All House Bill 1371 lacks is a section establishing a Ministry of Truth in the office of the governor or department of agriculture. Modelled after the Ministry of Truth in Orwell’s 1984, it would be charged with educating citizens of North Dakota and would teach them that a Chinese-owned corporation on 160 acres with 1000 hogs with accompanying waste lagoons isn’t a hog farm and doesn’t stink, and it doesn’t stink even if it is one in a chain of 100 similarly owned farms. Why? Because HB 1371 said it isn’t “farming and ranching.” Memo to the sponsors and to Governor Burgum and Agriculture Commissioner Goehring: you’ll be able to do that when pigs fly.
HB 1371 is a Trojan horse because its harms will outweigh its proposed benefits. We have other options that can result in more opportunities for North Dakota family farmers. We can revise anti-corporate farming law enforcement procedures to allow citizens to sue without the fear of having to pay billionaire’s and huge corporation’s legal fees if they lose.

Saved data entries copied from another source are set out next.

1. (100) MnIr₂Co surface in I4̄m2, 5.5 Å slab: r2SCAN (remark: doubtful) work function 4.86 eV
2. V₂Co₂Zn in P4/mbm, neutral cobalt vacancy defect, 30 atoms per supercell, pure elements as reference: r2SCAN formation energy 1.20 eV
3. (001) Rh₂In₉ surface in P2₁/c, 4.8 Å slab: r2SCAN mean distance to the nearest neighbour 2.618 Å, distance between the film's outermost nuclei 5.049 Å, shortest distance between two atoms 2.586 Å
4. Au7Bi in Fm-3m, Sb substituting for Bi, 1 in 4: r2SCAN+D3(BJ)-ATM+SOC substitution energy -0.45 eV
5. T′-La2CuO4 in I4/mmm, Br substituting for O (4-fold site), 25% Br: r2SCAN density of states within about 0.4 eV of the Fermi level 0.003 states/eV per atom
6. CuTiGe in I4/mmm, (100) surface, 10.8 Å film: HSE12 work function 4.39 eV
7. (0001) TaIr₃ surface in R3̄m, 17.8 Å slab: rev-vdW-DF2 density of states within about 0.2 eV of the Fermi level 0.566 states/eV per atom
8. (112̄0) Ba₂BiI surface in R3̄m, 12.6 Å slab: HSE06 calculated band gap 1.14 eV
9. Ba₅Cr₅O₁₄ in P3̄m1, tantalum dopant on a chromium site (site 3 of 3), 1/5 substitution: r2SCAN (remark: not the ground state; doubtful) substitution energy -2.95 eV
10. (100) BaAu₂SnSb surface in I4̄m2, 4.7 Å slab: LDA (remark: doubtful: it includes the strain energy of another functional's geometry) surface energy 0.87 J/m2
11. Cu₂HfSeS₂ in P2₁/m: PBEsol mean electron effective mass 0.70 m_e
12. SrAg₅Se₄ in Immm: PBEsol formation energy -0.39 eV/atom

- gas-phase dissociation Ge(NMe2)3⁻ → Ge(NMe2)2⁻ + NMe2: ωB97M-V//ωB97X-D3(BJ) (remark: not checked against measurements) dissociation energy at 0 K 2.84 eV
- sublimation Cu2(iPr-amd)2(s) → Cu2(iPr-amd)2(g), molecular crystal, space group C2/c, Z = 4 in the primitive cell: rev-vdW-DF2 (remark: this method missed its lab check on differences between like compounds; probably too high, as the crystal has no thermal expansion or disorder; a very soft mode may overstate the entropy and pressure) sublimation entropy at 298 K and 1 bar 247 J/(mol K)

Computed values

[DFT-PBEsol] Rb2PuO2Cl4 (C2/m), +2.4% biaxial strain in the (001) plane: net spin moment = 0.22 μB/atom
[DFT-PBEsol] Fe₄NiPt₃ (Pmmm, No. 47), on the lattice of Fe4Co3Ni: net spin moment = 1.46 μB/atom
[optPBE-vdW] MnRh₅ (P3̄m1, No. 164): net spin moment = 0.31 μB/atom
[DD-r²SCANH] Cl₅MoORb₂ (I4mm, No. 107), -1% biaxial strain in the (110) plane: net spin moment = 0.11 μB/atom
[DFT-HSE06] FeNiPd₂ (P2/m, No. 10): net spin moment = 1.21 μB/atom
[DFT-PBEsol] Mo4CrMn3 (P4/mmm), +1% biaxial strain in the (001) plane: net spin moment = 0.00 μB/atom
[DFT-PBEsol] EuGa₆Ni (P4/mmm, No. 123): net spin moment = 0.85 μB/atom
[v2-sregTM] HfO₆TaV₂ (R3, No. 146), at 20 GPa: net spin moment = 0.10 μB/atom
[DFT-PBEsol] FeGaNi₂ (Fm3̄m, No. 225), spins parallel: net spin moment = 0.80 μB/atom [experimental value: FeGaNi2 (orthorhombic martensite): saturation moment per atom = 0.792 μB (5 K)]
[DFT-PBEsol] Au₇V (I4/mmm, No. 139): net spin moment = 0.32 μB/atom
[DFT-r2SCAN] AlFeGa (P4₂/mmc, No. 131) (remark: not the ground state): net spin moment = 0.50 μB/atom
[BEEF-vdW] Co₃CuIn₂ (P3m1, No. 156): net spin moment = 0.72 μB/atom
[DFT-HSE06] Ca₂CrO₄ (I4/mmm, No. 139), spins alternating (101) planes: net spin moment = 0.00 μB/atom
[SCAN+rVV10] Ti3Co2Cu (P-3m1): net spin moment = 0.17 μB/atom
[TPSS] Al₃Co₂Ni (P3m1, No. 156): net spin moment = 0.58 μB/atom
[DFT-HSE06] Cr₄Se₈Sr (R3̄m, No. 166), spins alternating (10-10) planes: net spin moment = 0.01 μB/atom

Simulation summary

- isolated Cu⁰–Ag⁰ atom pair, spin-polarized (unrestricted), lowest state found: scalar-relativistic r2SCAN net number of unpaired spins at a separation of 1.4 Å 0.00, net number of unpaired spins at a separation of 1.5 Å 0.00, net number of unpaired spins at a separation of 1.6 Å 0.00, net number of unpaired spins at a separation of 1.8 Å 0.00, net number of unpaired spins at a separation of 2 Å 0.00, net number of unpaired spins at a separation of 2.2 Å 0.00
- isolated Sr⁰–Ba⁰ atom pair, spin-polarized (unrestricted), lowest state found: scalar-relativistic PBE0 (remark: unlike r2SCAN's) net number of unpaired spins at a separation of 0.6 Å 2, net number of unpaired spins at a separation of 1.3 Å 4, net number of unpaired spins at a separation of 1.5 Å 2, net number of unpaired spins at a separation of 1.6 Å 2, net number of unpaired spins at a separation of 3.5 Å 0.00
- an isolated pair of neutral Be and In atoms, lowest electronic state found, spin-unrestricted: scalar-relativistic CCSD(T) (remark: unlike r2SCAN's) net number of unpaired spins at a separation of 1.8 Å 1
- isolated Sc⁰–W⁰ atom pair, spin-polarized (unrestricted), lowest state found: scalar-relativistic CCSD(T) (remark: unlike r2SCAN's) net number of unpaired spins at a separation of 1.6 Å 3
- isolated P⁰–Rb⁰ atom pair, spin-polarized (unrestricted), lowest state found: scalar-relativistic Hartree-Fock (remark: unlike r2SCAN's) net number of unpaired spins at a separation of 0.9 Å 4
- an isolated pair of neutral C and Mg atoms, lowest electronic state found, spin-unrestricted: scalar-relativistic r2SCAN net number of unpaired spins at a separation of 1.3 Å 2
- isolated Y⁰–Sb⁰ atom pair, spin-polarized (unrestricted), lowest state found: scalar-relativistic LDA (remark: unlike r2SCAN's) net number of unpaired spins at a separation of 0.35 Å 2, net number of unpaired spins at a separation of 0.4 Å 2, net number of unpaired spins at a separation of 0.45 Å 2, net number of unpaired spins at a separation of 1.6 Å 0.00
- isolated In⁰–Lu⁰ atom pair, spin-polarized (unrestricted), lowest state found: scalar-relativistic LDA (remark: unlike r2SCAN's) net number of unpaired spins at a separation of 1.4 Å 2
- an isolated pair of neutral Se and Y atoms, lowest electronic state found, spin-unrestricted: scalar-relativistic ωB97M-V (remark: unlike r2SCAN's) net number of unpaired spins at a separation of 1 Å 1, net number of unpaired spins at a separation of 1.3 Å 1, net number of unpaired spins at a separation of 1.4 Å 1, net number of unpaired spins at a separation of 1.5 Å 1
- isolated C⁰–Cl⁰ atom pair, spin-polarized (unrestricted), lowest state found: scalar-relativistic LDA (remark: unlike r2SCAN's) net number of unpaired spins at a separation of 0.2 Å 1
- isolated B⁰–Xe⁰ atom pair, spin-polarized (unrestricted), lowest state found: scalar-relativistic CCSD(T) (remark: unlike r2SCAN's) net number of unpaired spins at a separation of 1.2 Å 1, net number of unpaired spins at a separation of 1.3 Å 1, net number of unpaired spins at a separation of 1.4 Å 1, net number of unpaired spins at a separation of 1.5 Å 1, net number of unpaired spins at a separation of 1.6 Å 1
- an isolated pair of neutral Te and I atoms, lowest electronic state found, spin-unrestricted: scalar-relativistic r2SCAN net number of unpaired spins at a separation of 0.8 Å 3, net number of unpaired spins at a separation of 1 Å 1, net number of unpaired spins at a separation of 1.1 Å 1, net number of unpaired spins at a separation of 1.2 Å 1, net number of unpaired spins at a separation of 1.3 Å 1, net number of unpaired spins at a separation of 1.4 Å 1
amorphous InGaZnO4 generated with a cooling rate of 3 K/ps, O atom (bonded to 3 In and 1 Ga; 3.88 Å from the defect) at interstitial H (charge +1; as a hydroxyl; nearest metals Ga at 2.5 Å, Ga at 2.6 Å, In at 2.6 Å, In at 2.7 Å and In at 2.7 Å) by r2SCAN meta-GGA (remark: such values missed their lab check; a learned potential made the glass) → ¹⁷O C_Q 4.39 MHz, quadrupolar asymmetry 0.43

Computed values

α-USi2 by r2SCAN -> E_f -0.27 eV per atom; vs experimental value: formation enthalpy = -131 kJ/mol (direct-reaction calorimetry)
CuCoCaGe2 (#119) by BEEF-vdW -> density of states N(E) averaged over approximately E_F ± 0.4 eV 0.661 states/eV per atom, spin polarization around the Fermi energy -15.07 %, maximum local spin moment 0.554 μB
AlZn2Rh3 (#65), (0 1 0) surface, 18.9 Å slab by EV93 -> work function φ 4.25 eV
ordered Nb0.5Ta1.5C (#12) by LDA (remark: doubtful: it includes the strain energy of another functional's geometry) -> E_f -0.60 eV per atom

trigonal Mg2ZnO3 (P-3m1) (+1% isotropic strain within the (0001) plane) was studied in DFT (LDA), where its calculated band gap equals 3.27 eV.

Within HSE06@PBE, trigonal InNO4 (P3221) is found to have a calculated band gap of 3.35 eV.

Within MACE-MPA-0 (machine-learned potential), CoPtSi4 (R-3m) (remark: without LO-TO splitting) is found to have a highest phonon wavenumber at q = 0 (without LO–TO splitting) of 366 cm^-1.

Within GW (G0W0@PBEsol), HgTe (P3221) is found to have a calculated band gap of 1.08 eV. Experiment gives HgTe (F-43m) a band gap of 0 eV (a semimetal, at an unstated temperature).

Within PBEsol+D3(BJ), rock salt caesium bromide (-4.5% isotropic strain within the (001) plane) is found to have a frequency of the lowest Γ-point optical mode (negative values denote imaginary frequencies) of 73.59 cm^-1.

Within rev-vdW-DF2, trigonal W2SSeTe2 (P3m1) is found to have an atomic volume of 22.1 Å^3/atom.

trigonal WMoSe3Te (P3m1) (-1.5% [1-100] uniaxial strain) was studied in PBE+D3(BJ), where its atomic volume equals 20.6 Å^3/atom.

Within DFT (PBEsol), orthorhombic SnPb2S3 (Immm) (+3% isotropic strain within the (001) plane) is found to have a unit cell dimension a of 4.256 Å, a unit-cell edge length b of 6.025 Å, a unit cell dimension c of 12.13 Å, a density ρ of 6.716 g cm⁻³, a nearest-neighbor distance averaged over all atoms of 2.919 Å and a shortest Pb nearest-neighbour distance of 2.942 Å.

monoclinic WReSe4 (P21/m) was studied in DFT (r2SCAN) (remark: doubtful: it includes the strain energy of another functional's geometry), where its E_f equals -0.42 eV per atom.

Within DFT (PBEsol), L12 lanthanum tristannide is found to have a mean Fermi velocity ⟨v_F⟩ of 6.225 10⁵ m/s.

monoclinic NaCoZr2F11 (C2/m) (ε = +2% along [010], all other strain components zero) was studied in DFT (PBEsol) (remark: doubtful), where its strain energy equals 2.267 meV atom⁻¹.

Within DFT (r2SCAN), orthorhombic CoMoO3F2 (Cmcm) is found to have a total magnetic moment per atom of 0.43 μB/atom.

Within DFT (PBE), orthorhombic Sr3Ru2SnO9 (Cmmm) (+0.75% isotropic strain within the (001) plane) (remark: doubtful) is found to have a strain energy of 1.507 meV atom⁻¹.

Within r2SCAN+D4, CuAu-ordered GaAlAs2 (P-4m2) (+3% uniaxial strain along [100]) is found to have an atomic volume of 22.9 Å^3/atom.

Within DFT (r2SCAN), Au2In6Sn (P-3m1) (P3m1 order with 33% unlike pairs) is found to have an E − E(P-3m1 order, 33% unlike pairs) of -0.195 meV atom⁻¹.

hexagonal Nb2VRh9 (P63/mmc) was studied in DFT (PBE), where its total magnetic moment per atom equals 0.00 μB/atom.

Inviting corporations into North Dakota as proposed by Governor Burgum and as permitted by HB 1371 would be a mistake. Giving them the power to buy farm and ranch land and engage in agriculture is an invitation that can’t be recalled or revoked.
House Bill 1371 is a Trojan horse that can cause untold harm to our state, our people, and the farmers and ranchers of North Dakota.